Sotheby’s first commercial auction in mainland China raised $37 million and set a record for Chinese-French artist Zao Wou-Ki in Beijing yesterday.
The 1958 oil-on-canvas painting titled “Abstraction” by Zao sold to Zhang Xiaojun, a collector from Shanxi province in the room, for 89.68 million yuan ($14.7 million), smashing the previous auction record of $11 million set on Oct. 5 at Sotheby’s Hong Kong, according to the auction house.
“This shows that there are strong buyers on the mainland,” said Pascal de Sarthe, a Hong Kong-based dealer. “Five years ago, they wouldn’t have been buying at the top end.”

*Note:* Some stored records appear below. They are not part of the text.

hexagonal Al1 In1 La1 (space group P63/mmc) by hybrid DFT (HSE06) (remark: doubtful: it relaxed to a cell whose proportions differ from the given one's by over 8%) → calculated bandgap 0.0 eV
monoclinic Al2 F5 H1 (space group C2) by DFT (LDA) → calculated bandgap 6.3 eV
triclinic Mg1 S2 Sc2 Se1 Te1 (space group P1) by mBJ → calculated bandgap 2.2 eV
orthorhombic Cd1 Hg3 Rh2 (space group Cmmm) by HISS+SOC → calculated bandgap 0.0 eV
Cs2AgBiCl6 double perovskite (space group Fm-3m) by PBE0@PBE → calculated bandgap 3.6 eV [observed: band gap 2.77 eV (cubic double perovskite, powder, optical absorption)]
P2O3 (space group Fdd2) by EV93 → calculated bandgap 4.3 eV
orthorhombic B2 Fe1 (space group Pnma), at 5 GPa by hybrid DFT (HSE06) → calculated bandgap 1.2 eV
tetragonal Ag3 Al5 (space group P4mm) by HISS → calculated bandgap 0.0 eV
tetragonal Ga1 Sr5 (space group P4/mmm) by DFT (r2SCAN) → calculated bandgap 0.0 eV
tetragonal Nb1 Rh2 Zn1 (space group P4/mmm) by hybrid DFT (HSE06) → calculated bandgap 0.0 eV
trigonal Al3 Ga1 In2 Sb6 (space group P31m) by r2SCAN+D3(BJ) → calculated bandgap 0.8 eV
cubic Ti2 W1 Zn1 (space group Fm-3m) by DFT (r2SCAN) → calculated bandgap 0.0 eV
tetragonal Al1 Nb1 Ta1 (space group I4mm) by PBEsol+DMFT → calculated bandgap 0.0 eV
tetragonal Au1 Cs5 O2 S1 (space group P4/mmm) by DFT (LDA) → calculated bandgap 1.1 eV
tetragonal Ca3 O7 Ti2 (space group I4/mmm), on the lattice of Sr3Ti2O7 by GW (G0W0@r2SCAN) → calculated bandgap 3.7 eV [observed: unstrained Ca3 O7 Ti2 (Cmc21): band gap 3.94 eV (single crystal, 300 K, optical absorption)]
rhombohedral Ni1 Te1 (space group R3m) by HSEsol → calculated bandgap 0.0 eV
monoclinic Ag1 Hg2 In1 S2 Se2 (space group Cm) by HISS+SOC → calculated bandgap 0.7 eV
rhombohedral Cd4 S1 Se4 Sn1 (space group R3m), on the lattice of Pb4SnSSe4 by DFT (r2SCAN) → calculated bandgap 0.7 eV
NaLiH4O2BrI (space group Pm) by DD-r2SCANH → calculated bandgap 6.6 eV
tetragonal Cd2 Te5 Zn3 (space group I-4m2), +2.4% shear strain between [100] and [001] by M05 → calculated bandgap 2.5 eV [observed: Cd0.4Zn0.6Te (alloy, zinc blende, F-43m): optical gap 1.7 eV (film, direct; thermally evaporated, annealed at 400 C in Ar, UV-VIS-NIR spectroscopy)]
orthorhombic Pd1 Rb2 S2 (space group Immm), +0.5% uniaxial strain along [100] by rVV10 → calculated bandgap 1.0 eV
tetragonal Al2 La1 Pt2 (space group P4/mmm) by DFT (r2SCAN) → calculated bandgap 0.0 eV
MnFe2Si (space group Fm-3m), +0.75% uniaxial strain along [001] by DFT (r2SCAN) → calculated bandgap 0.0 eV
triclinic As1 F1 O1 (space group P-1), at 8 GPa by PBEsol+D3 → calculated bandgap 3.2 eV
orthorhombic Au1 Cu1 Pd2 Sc2 (space group Amm2), on the lattice of Sc2Pd2AgAu by hybrid DFT (HSE06) → calculated bandgap 0.0 eV
monoclinic I4 K1 Rb2 Tl1 (space group P2/m), +2.4% uniaxial strain along [100] by DD-r2SCANH → calculated bandgap 5.6 eV
tetragonal Be1 Hg2 Se5 Zn2 (space group I-4m2), -2.4% uniaxial strain along [100] by DFT (r2SCAN) → calculated bandgap 0.8 eV
hexagonal Na1 O2 Y1 (space group P63/mmc), -1% uniaxial strain along [11-20] by hybrid DFT (HSE06) → calculated bandgap 5.6 eV
tetragonal Sb1 Ti1 Y1 (space group P4/nmm) by r2SCAN+SOC → calculated bandgap 0.0 eV
cubic C1 Mg1 Y3 (space group Pm-3m) by HISS+SOC → calculated bandgap 0.0 eV
HfTeSe (space group C2/m) by HSEsol → calculated bandgap 0.3 eV
rutile WO2 (space group P42/mnm), -0.5% biaxial strain in the (100) plane by hybrid DFT (HSE06) → calculated bandgap 0.0 eV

China is the fastest-growing source of clients for international auction houses as increasing affluence is driving demand for art and collectibles as alternative investments.
Sotheby’s had estimated the auction would raise about $20.2 million, excluding buyer’s premium, an 18 percent commission added to the hammer price.
The auction was held in conjunction with three private sales of western old masters, modern paintings, furniture and jewelry offered by the New York-based auction house, with an estimated combined value of $212 million.
“You get this explosion of wealth,” said David Norman, head of the impressionist and modern art department at Sotheby’s New York. “They seem not to really have fear or reticence to chase paintings to record prices.”
A Chinese buyer also set an auction record for a case of wine on Nov. 23 when he paid $474,000 for 12 bottles of Romanee- Conti 1978 at Sotheby’s in Hong Kong.
On Nov. 5, China’s richest man, Wang Jianlin, paid $28.2 million for a Picasso painting at Christie’s in New York.